Rabbit
“Not only is Ms. Pat funny as hell, she also understands how comedy is the most powerful weapon on earth against sorrow and inequity. But it wasn’t until I read Rabbit that I discovered how much she’s really been through. Ms. Pat survived PTA meetings and getting shot. That’s some real-ass shit!”
Roseanne Barr
Nominated for an NAACP Image Award for Outstanding Literature
""An absolute must-read"" – Shondaland
“[Rabbit] tells how it went down with brutal honesty and outrageous humor” – New York Times
They called her Rabbit.
Patricia Williams (aka Ms. Pat) was born and raised in Atlanta at the height of the crack epidemic. One of five children, Pat watched as her mother struggled to get by on charity, cons, and petty crimes. At age seven, Pat was taught to roll drunks for money. At twelve, she was targeted for sex by a man eight years her senior. By thirteen, she was pregnant. By fifteen, Pat was a mother of two.

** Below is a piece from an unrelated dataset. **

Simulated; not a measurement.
{"material": "amorphous Sn₇₅Zn₁₁Ge₉In₅ oxide", "family": "amorphous oxide semiconductors", "design": {"base": "Sn", "second": "Zn", "second_percent": 11, "third": "In", "third_percent": 5, "fourth": "Ge", "fourth_percent": 9}, "nominal_atomic_percent": {"Ge": 3.14, "In": 1.75, "O": 65.1, "Sn": 26.18, "Zn": 3.84}, "method": "One cell of this glass, which learned potentials quenched from the melt and DFT then relaxed. One cell's values scatter about the glass's. Springs kept the hot anions from pairing. So fast a quench leaves more disorder than a real glass has, and the composition may really crystallise or unmix. VASP then calculated the cells in r²SCAN+rVV10 at one k-point, without spin. A cell counts as relaxed if no force is over 0.15 eV/Å. A learned potential proposes how the ions follow a strain or a field, and directions in which it slides are pinned. That can leave one cell's modulus a fifth too high. The moduli are Voigt's averages, an upper bound. Neighbours are counted within 1.32 times the cation's usual distance to its three nearest anions, and their means are over the cations. The mean bond length averages each kind of bond's median. The formation energy is from the elements' crystals and molecules, whose runs had their own cutoff and k-meshes, with no correction. The electrons' responses are plain r²SCAN's. The spectrum is of independent electrons on a finer mesh, with the empty bands raised by HSE06's shift. Tauc's line is fitted where α is 30,000 to 200,000 per cm, and no gap is given where it ends well below the cells' lowest transitions. The index is at 633 nm, from ε∞ in a finite field, with that spectrum's dispersion.", "check_against_measurements": {"summary": "Against measurements on dense films and bulk glasses of oxides and oxynitrides, this method's mean error, and its root-mean-square error in a change, were: density 1% low and 5% (45 cases); Young's modulus 18% low and 21% (29 cases); index 1% high and 3% (34 cases); dielectric constant κ 3% low and 37% (76 cases); Tauc gap 13% low and 23% (31 cases, and 1 with no value). Over amorphous materials of all sorts, they were 1% high and 2% for 50 bond lengths, and 1% high and 13% for 53 coordination numbers. No formation energy or thermal conductivity was compared.", "properties": {"density": {"bar": "met", "least_change_taken_as_resolved": "12%"}, "Young's modulus": {"bar": "missed, with an error in a change of 21% (23% among films), against a bar of 11% and 64% for predicting no change", "least_change_taken_as_resolved": "26%"}, "refractive index": {"bar": "missed, with an error in a change of 4.1% among films, against a bar of 3.5% and 19% for predicting no change", "least_change_taken_as_resolved": "7%"}, "dielectric constant κ": {"bar": "missed, with an error in a change of 37% (45% among films), against a bar of 15% and 90% for predicting no change", "least_change_taken_as_resolved": "57%"}, "mean bond length": {"bar": "missed, with an error in a change of 2.7% among films, against a bar of 2% and 22% for predicting no change", "least_change_taken_as_resolved": "4%"}, "mean coordination number": {"bar": "missed, with an error in a change of 13% (15% among films), against a bar of 10% and 69% for predicting no change", "least_change_taken_as_resolved": "17%"}}}, "atoms_in_the_cell": {"Ge": 3, "In": 2, "O": 64, "Sn": 26, "Zn": 3}, "density_g_per_cm3": 6.433, "youngs_modulus_gpa": 135.972, "mean_coordination": 5.765, "mean_bond_length_angstrom": 2.056, "formation_energy_ev_per_atom": -1.719, "static_dielectric_constant": 13.05, "bulk_modulus_gpa": 119.659, "shear_modulus_gpa": 51.874, "hse06_gap_between_levels_at_gamma_ev": 2.231, "failures": [], "structure_from_the_learned_potential": {"cubic_cell_side_angstrom": 10.724, "positions_angstrom": {"Ge": [[5.32, 6.33, 7.695], [7.505, 6.39, 9.92], [8.075, 2.572, 7.663]], "In": [[6.035, 7.576, 4.968], [2.753, 5.773, 5.403]], "O": [[9.853, 2.18, 7.787], [6.255, 0.533, 2.646], [7.385, 9.151, 5.442], [3.124, 8.371, 0.167], [10.081, 4.68, 1.579], [4.266, 7.55, 8.525], [1.505, 9.52, 8.508], [7.604, 7.749, 2.829], [9.962, 2.499, 5.166], [8.559, 9.969, 1.387], [3.524, 4.019, 10.115], [7.953, 2.172, 1.02], [6.043, 2.715, 4.638], [9.28, 7.052, 1.001], [8.415, 7.989, 9.198], [7.25, 5.899, 4.507], [6.77, 7.036, 6.946], [1.653, 9.061, 5.724], [5.62, 9.02, 3.549], [4.582, 4.856, 7.056], [3.504, 1.183, 3.904], [1.956, 6.83, 3.886], [8.233, 3.819, 3.106], [4.644, 6.364, 1.944], [3.999, 10.348, 9.268], [9.586, 10.173, 6.872], [0.897, 7.88, 1.9], [3.834, 4.463, 3.639], [10.318, 2.579, 10.474], [5.334, 9.53, 1.02], [4.16, 1.975, 6.691], [2.257, 5.665, 1.274], [9.795, 9.227, 4.137], [5.447, 3.116, 1.543], [7.777, 4.002, 6.722], [5.105, 2.011, 9.064], [1.812, 6.675, 7.284], [1.892, 3.262, 8.192], [6.461, 7.586, 10.694], [7.48, 5.233, 0.764], [1.374, 3.137, 3.823], [6.39, 9.595, 8.354], [2.535, 3.8, 5.9], [0.393, 10.123, 0.64], [7.138, 1.207, 7.141], [1.063, 0.114, 3.943], [1.047, 1.012, 6.468], [9.374, 10.613, 9.594], [4.241, 7.155, 6.008], [8.392, 0.804, 3.93], [9.423, 7.145, 6.88], [2.257, 3.021, 1.334], [0.694, 4.998, 9.835], [6.179, 5.571, 9.059], [2.996, 9.092, 3.133], [2.941, 0.445, 1.369], [1.521, 1.152, 9.599], [10.486, 1.758, 2.287], [8.969, 5.458, 9.348], [0.305, 7.553, 9.836], [7.655, 2.969, 9.347], [10.52, 4.822, 6.792], [9.85, 5.493, 4.12], [4.04, 10.007, 6.564]], "Sn": [[1.78, 1.544, 2.657], [9.578, 0.893, 0.724], [2.83, 8.456, 7.24], [0.125, 0.349, 8.234], [8.841, 3.889, 10.71], [7.723, 9.716, 3.374], [5.107, 8.83, 9.905], [5.289, 0.487, 7.687], [6.915, 2.357, 2.931], [10.227, 3.538, 3.378], [0.709, 3.048, 6.517], [0.423, 6.24, 0.723], [0.995, 8.651, 3.862], [3.923, 3.387, 8.206], [8.705, 5.504, 5.874], [2.247, 10.141, 10.403], [10.027, 0.39, 5.046], [0.048, 6.258, 8.25], [4.138, 2.923, 4.865], [8.053, 8.774, 7.304], [2.933, 7.42, 2.004], [1.557, 3.169, 10.176], [8.356, 5.905, 2.651], [3.862, 4.396, 1.571], [4.445, 10.414, 2.582], [9.586, 8.802, 10.715]], "Zn": [[2.595, 0.12, 5.502], [5.962, 7.789, 1.825], [6.135, 2.48, 10.573]]}}, "structure_relaxed_by_dft": {"cubic_cell_side_angstrom": 10.706, "positions_angstrom": {"Ge": [[5.298, 6.311, 7.659], [7.483, 6.366, 9.892], [8.055, 2.568, 7.644]], "In": [[6.01, 7.564, 4.953], [2.734, 5.747, 5.386]], "O": [[9.836, 2.174, 7.773], [6.24, 0.532, 2.706], [7.351, 9.153, 5.433], [3.135, 8.355, 0.186], [10.076, 4.667, 1.566], [4.249, 7.527, 8.509], [1.493, 9.492, 8.49], [7.61, 7.752, 2.811], [9.962, 2.513, 5.151], [8.543, 9.955, 1.401], [3.54, 4.04, 10.103], [7.936, 2.162, 1.03], [6.036, 2.737, 4.649], [9.261, 7.03, 0.997], [8.386, 7.972, 9.191], [7.236, 5.902, 4.493], [6.762, 7.024, 6.926], [1.638, 9.052, 5.715], [5.585, 8.981, 3.525], [4.563, 4.82, 7.037], [3.503, 1.187, 3.891], [1.95, 6.828, 3.885], [8.228, 3.82, 3.1], [4.647, 6.355, 1.946], [3.968, 10.309, 9.221], [9.556, 10.163, 6.865], [0.885, 7.873, 1.895], [3.84, 4.462, 3.636], [10.302, 2.573, 10.448], [5.365, 9.576, 0.984], [4.15, 1.961, 6.692], [2.25, 5.648, 1.287], [9.77, 9.209, 4.14], [5.442, 3.102, 1.562], [7.758, 4.006, 6.708], [5.097, 1.972, 9.078], [1.808, 6.659, 7.262], [1.909, 3.256, 8.184], [6.415, 7.543, 10.669], [7.457, 5.221, 0.764], [1.391, 3.152, 3.784], [6.376, 9.572, 8.346], [2.509, 3.776, 5.875], [0.391, 10.103, 0.641], [7.111, 1.201, 7.124], [1.051, 0.121, 3.926], [1.048, 1.005, 6.459], [9.342, 10.594, 9.58], [4.235, 7.117, 6.002], [8.391, 0.822, 3.925], [9.407, 7.148, 6.87], [2.277, 3.005, 1.319], [0.713, 4.999, 9.811], [6.165, 5.54, 9.018], [2.983, 9.088, 3.123], [2.937, 0.438, 1.356], [1.515, 1.149, 9.584], [10.47, 1.764, 2.275], [8.963, 5.437, 9.33], [0.302, 7.554, 9.818], [7.639, 2.956, 9.332], [10.499, 4.818, 6.786], [9.839, 5.51, 4.107], [4.051, 9.97, 6.526]], "Sn": [[1.778, 1.541, 2.641], [9.56, 0.891, 0.723], [2.823, 8.441, 7.221], [0.123, 0.342, 8.225], [8.821, 3.877, 10.693], [7.717, 9.706, 3.384], [5.084, 8.804, 9.887], [5.272, 0.47, 7.674], [6.913, 2.354, 2.951], [10.224, 3.547, 3.366], [0.706, 3.043, 6.525], [0.426, 6.233, 0.717], [0.991, 8.65, 3.851], [3.941, 3.367, 8.222], [8.691, 5.508, 5.863], [2.238, 10.116, 10.382], [10.016, 0.399, 5.046], [0.056, 6.254, 8.237], [4.128, 2.918, 4.866], [8.029, 8.765, 7.295], [2.926, 7.4, 2.019], [1.556, 3.167, 10.159], [8.336, 5.9, 2.64], [3.87, 4.394, 1.564], [4.441, 10.399, 2.563], [9.554, 8.784, 10.705]], "Zn": [[2.602, 0.126, 5.486], [5.959, 7.794, 1.814], [6.14, 2.446, 10.581]]}}, "run_times": ["melt and quench on the learned potential PET-MAD-S 1.6 (with VASP's single points, to correct its pressure), 6 runs (98 to 101 atoms): 1,954 to 3,960 s each on 16 vCPUs (AMD EPYC, Intel Xeon).", "r²SCAN+rVV10 relaxation in VASP, 6 runs (98 to 101 atoms): 577 to 4,503 s each on 16 vCPUs (AMD EPYC, Intel Xeon).", "r²SCAN response to a field in VASP, 4 runs (98 to 100 atoms): 1,867 to 3,188 s each on 16 vCPUs (AMD EPYC, Intel Xeon).", "r²SCAN+rVV10 force constants in VASP, 4 runs (98 to 100 atoms): 1,188 to 1,855 s each on 16 vCPUs (AMD EPYC, Intel Xeon).", "r²SCAN+rVV10 elastic constants in VASP, 6 runs (98 to 101 atoms): 2,036 to 3,011 s each on 16 vCPUs (AMD EPYC, Intel Xeon).", "HSE06 levels in VASP, 4 runs (98 to 100 atoms): 239 to 502 s each on 16 vCPUs (AMD EPYC, Intel Xeon).", "r²SCAN optical spectrum in VASP, 4 runs (98 to 100 atoms): 1,945 to 2,308 s each on 16 vCPUs (AMD EPYC)."]}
one search found the ion. Of 57 with a transition metal, 54 kept their ionisation energies and adiabatic affinity within 0.05 eV (about 0.5% of an ionisation energy), and in none a value changed by over 0.2 eV or only one search found the ion.", "check_in_a_second_code": "Psi4 1.11 repeated ωB97M-V's single points for 56 small molecules drawn at random, from its own first guess and with no search for the electronic state. Of 99 adiabatic ionisation energies and affinities, 88 agree within 0.02 eV (about 0.2% of an ionisation energy, or 1% of an affinity), and 9 differ by over 0.1 eV. In 8 of those Psi4's total energies are the higher, as they would be if it stopped in a higher state. The median difference is 0.3 meV. ", "doubts": ["ωB97X-D3(BJ)'s bonds from iodine to heavy atoms are often 1 to 2% shorter than PBE0-D3(BJ)'s, and probably too short and stiff. We estimate that this lowers every method's vertical affinity and detachment energy by about 0.05 eV for each iodine, and by up to 0.3 eV (10 to 17%) in SnI4.", "Some of these results are doubtful; see the notes after them."], "ionisation": {"vertical_ionisation_energy": {"eV": {"ωB97M-V": 8.56, "PBE0-D3(BJ)": 8.51, "r²SCAN-D4": 8.55, "B2GP-PLYP-D3(BJ)": 9.34, "CCSD(T)": 8.68}, "agreement": "They agree on its sign, and span 0.83 eV (10% of ωB97M-V's).", "of_which_eV": {"spin–orbit": -0.22}}, "adiabatic_ionisation_energy": {"eV": {"ωB97M-V": 8.45, "PBE0-D3(BJ)": 8.45, "r²SCAN-D4": 8.62, "B2GP-PLYP-D3(BJ)": 9.03, "CCSD(T)": 8.55}, "agreement": "They agree on its sign, and span 0.58 eV (7% of ωB97M-V's).", "of_which_eV": {"zero-point": -0.01, "spin–orbit": -0.15}}, "the_ion's_relaxation_from_the_neutral's_structure_in_ωB97M-V_eV": -0.18, "the_orbital_that_is_emptied_in_ωB97M-V": {"percent_on": {"I 5p": 72, "Co 3d": 20}, "rms_radius_Å": 1.9, "without_that_electron_it_is_a": "quartet"}}, "attachment": {"vertical_electron_affinity": {"eV": {"ωB97M-V": 1.45, "PBE0-D3(BJ)": 1.45, "r²SCAN-D4": 1.74, "B2GP-PLYP-D3(BJ)": 0.92, "CCSD(T)": 1.74}, "agreement": "They agree on its sign, and span 0.82 eV (57% of ωB97M-V's).", "of_which_eV": {"spin–orbit": 0.0}}, "adiabatic_electron_affinity": {"eV": {"ωB97M-V": 1.72, "PBE0-D3(BJ)": 1.75, "r²SCAN-D4": 2.07, "B2GP-PLYP-D3(BJ)": 1.41, "CCSD(T)": 2.1}, "agreement": "They agree on its sign, and span 0.69 eV (40% of ωB97M-V's).", "of_which_eV": {"zero-point": -0.01, "spin–orbit": -0.01}}, "anion's_vertical_detachment_energy": {"eV": {"ωB97M-V": 1.99, "PBE0-D3(BJ)": 1.94, "r²SCAN-D4": 2.18, "B2GP-PLYP-D3(BJ)": 1.54, "CCSD(T)": 2.21}, "agreement": "They agree on its sign, and span 0.67 eV (34% of ωB97M-V's).", "of_which_eV": {"spin–orbit": -0.01}}, "the_ion's_relaxation_from_the_neutral's_structure_in_ωB97M-V_eV": -0.28, "the_extra_electron's_orbital_in_the_relaxed_anion_in_ωB97M-V": {"percent_on": {"Co 3d": 66, "Co 4s": 31}, "rms_radius_Å": 1.3, "without_that_electron_it_is_a": "triplet"}}, "breaking": {"a_threshold_is": "The least energy that an electron has to bring, for two parts at rest in their lowest forms. An ion can appear later than that, since no barrier or rate of breaking is calculated, and attachment happens only at the molecule's resonances, which aren't calculated either. A negative threshold means that the step gives out energy. To break a bond into neutrals or an ion pair, an electron usually has to excite the molecule first, which can take several eV more than the energy given. Only the breaks that are listed were calculated, and another, such as one within a ligand or the loss of H2 or HX, may need less.", "breaks": [{"parts": [{"species": "Co(CO)", "name": "carbonylcobalt", "spins": {"Co(CO)": "doublet", "Co(CO)⁺": "triplet", "Co(CO)⁻": "triplet"}, "in_ωB97M-V_eV": {"adiabatic ionisation energy": 6.61, "adiabatic electron affinity": 0.61}}, {"species": "I", "name": "iodine atom", "spins": {"I": "doublet", "I⁺": "triplet", "I⁻": "singlet"}, "in_ωB97M-V_eV": {"adiabatic ionisation energy": 10.32, "adiabatic electron affinity": 2.92}}], "thresholds": [{"bond dissociation energy at 0 K": "CoI(CO) → Co(CO) + I", "eV": {"ωB97M-V": 3.47, "PBE0-D3(BJ)": 3.59, "r²SCAN-D4": 3.47, "B2GP-PLYP-D3(BJ)": 3.73, "CCSD(T)": 3.4}, "agreement": "They agree on its sign, and span 0.33 eV (10% of ωB97M-V's).", "of_which_eV": {"zero-point": -0.02, "spin–orbit": -0.29}}, {"dissociative ionisation": "e⁻ + CoI(CO) → Co(CO)⁺ + I + 2 e⁻", "eV": {"ωB97M-V": 10.08, "PBE0-D3(BJ)": 10.38, "r²SCAN-D4": 10.74, "B2GP-PLYP-D3(BJ)": 10.38, "CCSD(T)": 10.35}, "agreement": "They agree on its sign, and span 0.66 eV (7% of ωB97M-V's).", "of_which_eV": {"zero-point": -0.02, "spin–orbit": -0.29}, "dissociation_energy_of_CoI(CO)⁺_into_these_in_ωB97M-V_eV": 1.63}, {"dissociative ionisation": "e⁻ + CoI(CO) → Co(CO) + I⁺ + 2 e⁻", "eV": {"ωB97M-V": 13.79, "PBE0-D3(BJ)": 13.96, "r²SCAN-D4": 13.85, "B2GP-PLYP-D3(BJ)": 14.0, "CCSD(T)": 13.66}, "agreement": "They agree on its sign, and span 0.34 eV (2% of ωB97M-V's).", "of_which_eV": {"zero-point": -0.02, "spin–orbit": -0.5}, "dissociation_energy_of_CoI(CO)⁺_into_these_in_ωB97M-V_eV": 5.34}, {"dissociative attachment": "e⁻ + CoI(CO) → Co(CO)⁻ + I", "eV": {"ωB97M-V": 2.86, "PBE0-D3(BJ)": 2.79, "r²SCAN-D4": 2.47, "B2GP-PLYP-D3(BJ)": 2.93, "CCSD(T)": 2.44}, "agreement": "They agree on its sign, and span 0.49 eV (17% of ωB97M-V's).", "of_which_eV": {"zero-point": -0.04, "spin–orbit": -0.29}, "dissociation_energy_of_CoI(CO)⁻_into_these_in_ωB97M-V_eV": 4.58}, {"dissociative attachment": "e⁻ + CoI(CO) → Co(CO) + I⁻", "eV": {"ωB97M-V": 0.55, "PBE0-D3(BJ)": 0.63, "r²SCAN-D4": 0.46, "B2GP-PLYP-D3(BJ)": 0.82, "CCSD(T)": 0.47}, "agreement": "They agree on its sign, and span 0.36 eV (65% of ωB97M-V's).", "of_which_eV": {"zero-point": -0.02, "spin–orbit": 0.01}, "dissociation_energy_of_CoI(CO)⁻_into_these_in_ωB97M-V_eV": 2.27}, {"ion pair": "e⁻ + CoI(CO) → Co(CO)⁺ + I⁻ + e⁻", "eV": {"ωB97M-V": 7.16, "PBE0-D3(BJ)": 7.41, "r²SCAN-D4": 7.74, "B2GP-PLYP-D3(BJ)": 7.47, "CCSD(T)": 7.41}, "agreement": "They agree on its sign, and span 0.58 eV (8% of ωB97M-V's).", "of_which_eV": {"zero-point": -0.02, "spin–orbit": 0.02}}]}, {"parts": [{"species": "CoI", "name": "cobalt monoiodide", "spins": {"CoI": "triplet", "CoI⁺": "quartet", "CoI⁻": "quartet"}, "in_ωB97M-V_eV": {"adiabatic ionisation energy": 8.39, "adiabatic electron affinity": 1.44}}, {"species": "CO", "name": "carbon monoxide", "spins": {"CO": "singlet", "CO⁺": "doublet"}, "in_ωB97M-V_eV": {"adiabatic ionisation energy": 14.21}, "notes": ["No form of CO⁻ was found that holds its electron and lies less than 1 eV above CO, in ωB97X-D3(BJ) and without zero-point energy."]}], "thresholds": [{"bond dissociation energy at 0 K": "CoI(CO) → CoI + CO", "eV": {"ωB97M-V": 1.54, "PBE0-D3(BJ)": 1.89, "r²SCAN-D4": 2.27, "B2GP-PLYP-D3(BJ)": 1.9, "CCSD(T)": 1.88}, "agreement": "They agree on its sign, and span 0.73 eV (47% of ωB97M-V's).", "of_which_eV": {"zero-point": -0.07, "spin–orbit": -0.02}}, {"dissociative ionisation": "e⁻ + CoI(CO) → CoI⁺ + CO + 2 e⁻", "eV": {"ωB97M-V": 9.93, "PBE0-D3(BJ)": 10.02, "r²SCAN-D4": 10.37, "B2GP-PLYP-D3(BJ)": 10.52, "CCSD(T)": 10.14}, "agreement": "They agree on its sign, and span 0.59 eV (6% of ωB97M-V's).", "of_which_eV": {"zero-point": -0.07, "spin–orbit": -0.05}, "dissociation_energy_of_CoI(CO)⁺_into_these_in_ωB97M-V_eV": 1.47}, {"dissociative ionisation": "e⁻ + CoI(CO) → CoI + CO⁺ + 2 e⁻", "eV": {"ωB97M-V": 15.75, "PBE0-D3(BJ)": 15.87, "r²SCAN-D4": 16.1, "B2GP-PLYP-D3(BJ)": 15.93, "CCSD(T)": 15.88}, "agreement": "They agree on its sign, and span 0.35 eV (2% of ωB97M-V's).", "of_which_eV": {"zero-point": -0.07, "spin–orbit": -0.02}, "dissociation_energy_of_CoI(CO)⁺_into_these_in_ωB97M-V_eV": 7.3}, {"dissociative attachment": "e⁻ + CoI(CO) → CoI⁻ + CO", "eV": {"ωB97M-V": 0.1, "PBE0-D3(BJ)": 0.35, "r²SCAN-D4": 0.57, "B2GP-PLYP-D3(BJ)": 0.91, "CCSD(T)": 0.34}, "agreement": "They agree on its sign, and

Alone at sixteen, Pat was determined to make a better life for her children. But with no job skills and an eighth-grade education, her options were limited. She learned quickly that hustling and humor were the only tools she had to survive. Rabbit is an unflinching memoir of cinematic scope and unexpected humor. With wisdom and humor, Pat gives us a rare glimpse of what it’s really like to be a black mom in America.